BURSCOUGH man Robert Ashton was killed in action on August 6 1914, aged 21. The son of Thomas and Anne Ashton, Robert was the first West Lancashire man to die in the war.
He was killed while serving on board the HMS Amphion. The Germans used a ‘steamer’ disguised under the Danish flag of neutrality during the attack.
Lathom man Frederick Chidgey was killed in action on November 2 1918, aged 19. John and Margaret Chidgey’s son was buried at Orrs British cemetery.
Private Chidgey, who fought in the 19th Lancashire Fusiliers, did not know that he took part in one of the truly epic actions of the war.
He crossed the Sambre Canal against well dug in enemy. Ffour Victoria Crosses were awarded to the Fusiliers and Engineers who constructed a floating bridge.
Private Edward Pye 18th Lancashire Hussars Bn Kings ( Liverpool) Regt was declared dead or wounded on November 8 1918.
Edward was born in Burscough and lived in Ormskirk.
He was one of 16 men killed when his battalion fought its last action at Marbaix to the east of Le Cateau on November 8. They met fierce resistance.
A day earlier Private Richard Robinson of the 4th Kings (Liverpool) Regt died while a prisoner of war at Halle in Germany.

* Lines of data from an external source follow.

Computed values

Pb2FeTaO6 (P4/mmm), on the lattice of Ba2FeTaO6 by PBE → magnetic moment 0.43 μB per atom
Ti5FeSn2 (Amm2), at 15 GPa by PBEsol → magnetic moment 0.09 μB per atom
HfVSSe3, sheet by PBE → magnetic moment 0.19 μB per atom
Fe-Ni compound Fe3Ni2 (C2/m, no. 12), uniaxial strain ε = -2.25% along [001] by r²SCAN → magnetic moment 1.95 μB per atom; vs observed: unstrained Fe0.6Ni0.4 (alloy, Fm-3m): saturation moment per atom 1.8 μB (experimental value quoted from Swartzendruber et al.)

Calculated properties

With HISS, we obtain for ZnInAsTe (R3m) a theoretical bandgap energy E$_g$ from HISS of 1.24 eV and a theoretical HISS minimum direct gap minus fundamental gap of 0.00 eV.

Calculated properties

Q: What does WC give for BAl2PAs2 (Imm2)?
A: The hole mass (harmonic mean over directions) is 0.249 m_e.

Q: What does DFT-PBE give for CdZnSSe (Pmm2) (+2% biaxial strain in the (010) plane, other dimensions held) (remark: doubtful)?
A: The static dielectric constant is 11.7.

Task: estimate the DFT-PBE result for tetragonal InBSb₂ (No. 115) (-1% biaxial strain in the (001) plane).
Answer: calculated band gap 0.00 eV

Q: What does DFT-PBEsol give for a sheet of MgPbO₂ (+2% biaxial strain in its plane)?
A: The mean distance to the nearest neighbour is 2.160 Å, the height between the outermost atoms is 10.52 Å, the shortest distance from O to its first shell of neighbours is 2.025 Å and the longest distance from O to its first shell of neighbours is 2.336 Å.

Q: What does PET-MAD-S 1.6 (machine-learned potential) give for orthorhombic Ba₂SnTiSe₆ (No. 25)?
A: The formation energy is -1.40 eV per atom.

Task: estimate the GLLB-SC result for trigonal Ti₂Si₃C₅ (No. 156) (at 8 GPa).
Answer: mean electron effective mass 0.79 electron masses

Task: estimate the PBE0@PBE result for Al4P2AsSb (Pmm2).
Answer: calculated band gap 1.76 eV

Task: estimate the PET-OMat-S (machine-learned potential) result for orthorhombic CaVAsBr (No. 25).
Answer: volume 25.8 Å³ per atom

Task: estimate the DFT-PBE result for orthorhombic BaSrZrTiO₆ (No. 47).
Answer: longest distance from Sr to its first shell of neighbours 2.887 Å

Q: What does DFT-PBEsol give for HfZr2TiO8 (Cmm2) (+1.6% biaxial strain in the (001) plane)?
A: The volume is 12.3 Å³ per atom.

Task: estimate the PBE+U result for triclinic Li₆FeB₄O₁₀ (No. 2).
Answer: largest spin moment on one atom 3.750 μB

Task: estimate the DFT-PBEsol result for RbYCdN2 (P222).
Answer: calculated band gap 0.31 eV

Q: What does DFT-PBE give for rhombohedral Mg₂ZrSiO₆ (No. 146)?
A: The elastic constant C33 is 213.8 GPa, the elastic constant C44 is 77.12 GPa, the Poisson's ratio (Hill average) is 0.256, the longitudinal speed of sound in a polycrystal is 7.892 km/s, the transverse speed of sound in a polycrystal is 4.521 km/s and the elastic Debye temperature is 688.2 K.

Q: What does DFT-PBEsol give for tetragonal Ta₂Si (No. 140) (+3% biaxial strain in the (100) plane)?
A: The lattice constant c is 5.189 Å, the density is 13.20 g/cm³, the mean distance to the nearest neighbour is 2.621 Å, the shortest distance from Si to its first shell of neighbours is 2.594 Å, the longest distance from Si to its first shell of neighbours is 2.652 Å and the strain normal to the (100) plane is -2.645 %.
When unstrained Ta2Si (C16, I4/mcm) is measured, a = 6.142, c = 5.029 Å and the density is 13.5 g/cm³ (calculated from lattice constants).

Q: What does SevenNet-l3i5 (machine-learned potential) give for rhombohedral VTaCSi (No. 160)?
A: The bulk modulus is 190 GPa.

Task: estimate the DFT-PBE result for GeSiO4 (Cmmm).
Answer: hole mass (harmonic mean over directions) 1.284 m_e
SnSSe, sheet | DFT-r2SCAN (remark: doubtful) | ionization energy 6.30 eV
hafnium(IV) selenide, atomically thin sheet, in-plane uniaxial ε = +2.4%, ⊥ shortest lattice translation, other dimensions kept constant | HSE06@PBE | ionization energy 5.86 eV
WMoTe4, sheet, +0.5% biaxial strain in its plane | optB86b-vdW | ionization energy 4.98 eV
NiV2O6, sheet, +1.5% biaxial strain in its plane | DFT-PBEsol | ionization energy 6.00 eV
molybdenum(IV) telluride, atomically thin sheet | DFT-PBE | ionization energy 4.84 eV
CoNbS<sub>4</sub>, atomically thin sheet | DFT-HSE06 | ionization energy 6.11 eV
S<sub>3</sub>Se<sub>3</sub>VW<sub>2</sub>, atomically thin sheet | DFT-r2SCAN (remark: doubtful) | ionization energy 5.70 eV
MoO3, sheet | DFT (LDA) | ionization energy 8.77 eV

Simulation summary

Crystal  Symmetry  Method  Remark  Result
Te<sub>2</sub>O<sub>5</sub> (100) on top of SnO<sub>2</sub> (100), coincidence cell 2  -  r2SCAN+rVV10  -  work per unit area to separate the interface into two free surfaces 1.57 J/m²; shortest nearest-neighbour distance across the interface 1.87 Å; interfacial dipole shift 0.373 eV
a-Al<sub>0.5</sub>Er<sub>0.5</sub>O<sub>1.09</sub>N<sub>0.27</sub> in contact with GaN  -  dielectric-dependent PBE0  a learned potential made the glass; 4f levels left out  calculated gate dielectric bandgap 4.95 eV
Cmcm ZrSi2(010) on Pm-3m SrMnO3(100)  -  r2SCAN+rVV10  -  shortest nearest-neighbour distance across the interface 2.07 Å; interfacial dipole shift -2.48 eV
rhombohedral SbSiTe3  No. 148  DFT (r2SCAN)  -  net spin moment 0.00 μB/atom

We ran r2SCAN+U on HfTi3O5 (P-1) and found that its V/N is 11.6 Å³ per atom.
When HfMg4N4 (#147) is calculated with DFT-r2SCAN, the V/N is 12.1 Å³ per atom.
We ran DFT-r2SCAN on Al3O5H (#9) and found that its bulk elastic modulus is 211 GPa.
We ran DFT-r2SCAN on Be3P2 (P42/nmc) and found that its formation enthalpy is -0.33 eV/atom.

When MnP-type tungsten phosphide is calculated with r2SCAN, the W 5d orbital occupancy per atom is 5.2, the W 5d-band center vs. E<sub>F</sub> (occupied states) is -3.67 eV, the P 3p orbital occupancy per atom is 3.5 and the P 3p-band center vs. E<sub>F</sub> (occupied states) is -5.29 eV. When K<sub>3</sub>MoO(SH)S<sub>3</sub> (Pmn2<sub>1</sub>) is calculated with r2SCAN+rVV10, the K 3p orbital occupancy per atom is 6.0, the VBM-referenced center of mass of the occupied K 3p partial DOS is -12.38 eV, the Mo 4d orbital occupancy per atom is 4.4, the VBM-referenced center of mass of the occupied Mo 4d partial DOS is -3.53 eV, the O 2p orbital occupancy per atom is 4.7 and the VBM-referenced center of mass of the occupied O 2p partial DOS is -3.54 eV. When TiMoGe<sub>4</sub> (Cmmm) is calculated with r2SCAN, the Ti 3d orbital occupancy per atom is 3.0, the Ti 3d-band center vs. E<sub>F</sub> (occupied states) is -1.50 eV, the Mo 4d orbital occupancy per atom is 5.5, the Mo 4d-band center vs. E<sub>F</sub> (occupied states) is -2.21 eV, the Ge 4s orbital occupancy per atom is 1.4 and the Ge 4s-band center vs. E<sub>F</sub> (occupied states) is -8.30 eV. When Bi<sub>2</sub>N<sub>2</sub>Se<sub>3</sub> (P-1) is calculated with r2SCAN+rVV10, the Se 4p orbital occupancy per atom is 4.5 and the VBM-referenced center of mass of the occupied Se 4p partial DOS is -2.02 eV. We ran r2SCAN on silver zinc pyrophosphate (P4<sub>2</sub>/mnm) and found that its Ag 4d orbital occupancy per atom is 10, its VBM-referenced center of mass of the occupied Ag 4d partial DOS is -0.88 eV, its Zn 3d orbital occupancy per atom is 9.9, its VBM-referenced center of mass of the occupied Zn 3d partial DOS is -4.57 eV, its P 3p orbital occupancy per atom is 1.1 and its VBM-referenced center of mass of the occupied P 3p partial DOS is -6.01 eV. We ran r2SCAN+rVV10 on C<sub>19</sub>H<sub>14</sub>F<sub>2</sub>O<sub>5</sub> (P-1) and found that its C 2p orbital occupancy per atom is 2.6, its VBM-referenced center of mass of the occupied C 2p partial DOS is -5.72 eV, its H 1s orbital occupancy per atom is 0.7, its VBM-referenced center of mass of the occupied H 1s partial DOS is -6.22 eV, its O 2p orbital occupancy per atom is 4.3 and its VBM-referenced center of mass of the occupied O 2p partial DOS is -5.47 eV. When AsPO<sub>5</sub> (P2<sub>1</sub>2<sub>1</sub>2<sub>1</sub>) is calculated with r2SCAN, the O 2p orbital occupancy per atom is 4.9 and the VBM-referenced center of mass of the occupied O 2p partial DOS is -3.17 eV. When ZrSnSe<sub>2</sub>S<sub>2</sub> (Pmn2<sub>1</sub>) is calculated with r2SCAN+rVV10, the S 3p orbital occupancy per atom is 4.6 and the VBM-referenced center of mass of the occupied S 3p partial DOS is -2.18 eV.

Richard was born in Burscough and later lived in Ormskirk.
Several leading historians have argued that the men who died during November 1918 lost their lives in vain. I disagree. Although the armistice came on November 11, the men fighting in the trenches in the days did not know it was coming.
I think that some historians rely too much on hindsight.